No Limit Texas Hold 'em

> One of the key differences between No Limit Texas Hold'em poker and other variants is the ability to bet any amount, leading to rapidly escalating stakes. It's not just about strategy, but also about managing the pressure of high-stakes situations. In poker, maximizing expected value is crucial, but in No Limit Hold'em, the potential for large bets can lead players to make risky moves or feel overwhelmed by the stakes, creating both opportunities and challenges in gameplay.

Solving poker

> The beauty of poker lies in the idea that there's an "objectively correct way" to play, which fascinates me deeply. "If you could figure out what that is, then you're... making unlimited money," highlighting the thrill of strategy and the challenge of mastering the game.

> The distinction between creating an AI that wins and one that is "fun to play with" is crucial. AI should not only aim to optimize game outcomes, but also to engage players emotionally and create memorable experiences, reminiscent of how people enjoy games like Civilization.

> The potential for AI to revolutionize NPC interactions in gaming is exciting. By utilizing language models, we could see a shift from combat-focused gameplay to more nuanced, drama-rich interactions that allow for "the push and pull of human connection" within the gaming world.

Poker vs Chess

> One of the key insights about poker compared to games like chess or Go is the imperfect information aspect. In Texas Hold'em, this means players only see their own two face-down cards and must strategically navigate what others might hold, employing tactics like bluffing to predict and manipulate opponents' perceptions. This complexity—balancing probabilities and hidden information—is a crucial point where poker diverges significantly from perfect information games like chess.
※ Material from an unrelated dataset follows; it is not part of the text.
Q: What does MACE-MPA-0 (machine-learned potential) give for a neutral Ga monovacancy (site 2 of 2) in a sheet of ordered In0.5Ga0.5Te (36-atom cell, from the pure elements)?
A: The defect formation energy is 1.74 eV.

> When we developed the poker bot Libratus, our primary goal was to design an algorithm capable of maintaining a perfect balance between different actions, especially bluffing. In high-level poker play, it’s essential to avoid patterns that opponents can exploit, thus maintaining unpredictability. Expert strategies—both in bots and human plays—aim to approximate the Nash equilibrium, striving for a balanced approach where even if an opponent deduces the strategy over numerous hands, it remains theoretically unbeatable in expectation.

AI playing poker

> "Phil Hellmuth's success lies in being able to take advantage of predictability in other players and guiding them into deviating from optimal play."

> "The shift towards Game Theory Optimal strategies in poker was solidified by AI bots like ours that crushed top players by approximating Nash equilibrium without adapting."

> "Search plays a crucial role in game AI, as seen in landmark achievements like AlphaGo, highlighting the power of planning ahead for optimal decision-making."

> "In the Liberatus competition against top poker players, humans coordinated to exploit bot weaknesses like difficulties with over-betting and handling tough all-in scenarios."

> "After years of intense work on Liberatus, winning against top human players was a huge sense of accomplishment, fulfilling a dream of finding a successful poker strategy since high school."

Heads-up vs Multi-way poker

> The transition from two-player to six-player poker revealed some fascinating insights for me about game theory. Even though six-player poker doesn’t guarantee a Nash equilibrium like two-player games do, I found that the techniques we developed still work surprisingly well in practice. “It turns out that in six player poker, because it’s such an adversarial game...those techniques end up working really well,” which speaks to the inherent competitiveness of poker itself.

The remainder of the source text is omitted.